TASK BRIEF ▸ Your answer should consist solely of the lines from the first line of the data through the line with "volume 14.3 Å³/atom", each reproduced exactly.

Records drawn from a dataset
::::
DFT results

* monoclinic ordered Sb2S1.5Te1.5 (space group C2/m): PET-MAD-S 1.6+D3(BJ) (machine-learned potential) mean atomic volume 28.7 Å³/atom
* alpha-ZrSi: SevenNet-0 (machine-learned potential) mean atomic volume 17.8 Å³/atom [lab value: volume = 17.41 Å³/atom (diffraction)]
* trigonal In2GaAl3N6 (space group P31m): MACE-MPA-0+D3(BJ) (machine-learned potential) mean atomic volume 12.2 Å³/atom
* L12 MgAg3 (space group Pm-3m): EAM (force field) mean atomic volume 18.2 Å³/atom [lab value: volume = 17.34 Å³/atom (diffraction)]
* Nb3TiO8 (space group Cmmm): MACE-MPA-0 (machine-learned potential) mean atomic volume 11.9 Å³/atom
* NaAgLi2H8N4 (space group C2): PET-MAD-S 1.6 (machine-learned potential) mean atomic volume 9.8 Å³/atom
* rhombohedral ZnSiN2 (space group R-3m): DFT-PBEsol mean atomic volume 8.6 Å³/atom
* CaC2-type BaO2: DFT-PBEsol mean atomic volume 16.5 Å³/atom [lab value: volume = 16.33 Å³/atom (diffraction)]
* trigonal PbSbAsO6 (space group P-31c): SevenNet-l3i5 (machine-learned potential) mean atomic volume 14.3 Å³/atom
* monoclinic InTe (space group C2/m): PET-OMAD-S (machine-learned potential) mean atomic volume 29.9 Å³/atom [lab value: InTe (Fm-3m): volume = 29.22 Å³/atom (diffraction)]
* orthorhombic Ba2CaHf2ZrO9 (space group Amm2): SevenNet-l3i5 (machine-learned potential) mean atomic volume 14.7 Å³/atom
* orthorhombic Ba2InBi (space group Amm2): PET-OMAD-S (machine-learned potential) mean atomic volume 39.6 Å³/atom
* orthorhombic TaNb2C3 (space group Immm): PET-OMAD-S (machine-learned potential) mean atomic volume 11.0 Å³/atom
* Mg2CaCl6 (space group C2/m): PET-OMat-S+D3(BJ) (machine-learned potential) mean atomic volume 23.9 Å³/atom
* In4GaSb3As2 (space group Cm): DFT (LDA) mean atomic volume 30.0 Å³/atom
* monoclinic ordered Sn0.5Ge0.5Bi2Te4 (space group C2/m): rev-vdW-DF2 mean atomic volume 33.3 Å³/atom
::::
REPLY TO THE TASK ▸
DFT results

* monoclinic ordered Sb2S1.5Te1.5 (space group C2/m): PET-MAD-S 1.6+D3(BJ) (machine-learned potential) mean atomic volume 28.7 Å³/atom
* alpha-ZrSi: SevenNet-0 (machine-learned potential) mean atomic volume 17.8 Å³/atom [lab value: volume = 17.41 Å³/atom (diffraction)]
* trigonal In2GaAl3N6 (space group P31m): MACE-MPA-0+D3(BJ) (machine-learned potential) mean atomic volume 12.2 Å³/atom
* L12 MgAg3 (space group Pm-3m): EAM (force field) mean atomic volume 18.2 Å³/atom [lab value: volume = 17.34 Å³/atom (diffraction)]
* Nb3TiO8 (space group Cmmm): MACE-MPA-0 (machine-learned potential) mean atomic volume 11.9 Å³/atom
* NaAgLi2H8N4 (space group C2): PET-MAD-S 1.6 (machine-learned potential) mean atomic volume 9.8 Å³/atom
* rhombohedral ZnSiN2 (space group R-3m): DFT-PBEsol mean atomic volume 8.6 Å³/atom
* CaC2-type BaO2: DFT-PBEsol mean atomic volume 16.5 Å³/atom [lab value: volume = 16.33 Å³/atom (diffraction)]
* trigonal PbSbAsO6 (space group P-31c): SevenNet-l3i5 (machine-learned potential) mean atomic volume 14.3 Å³/atom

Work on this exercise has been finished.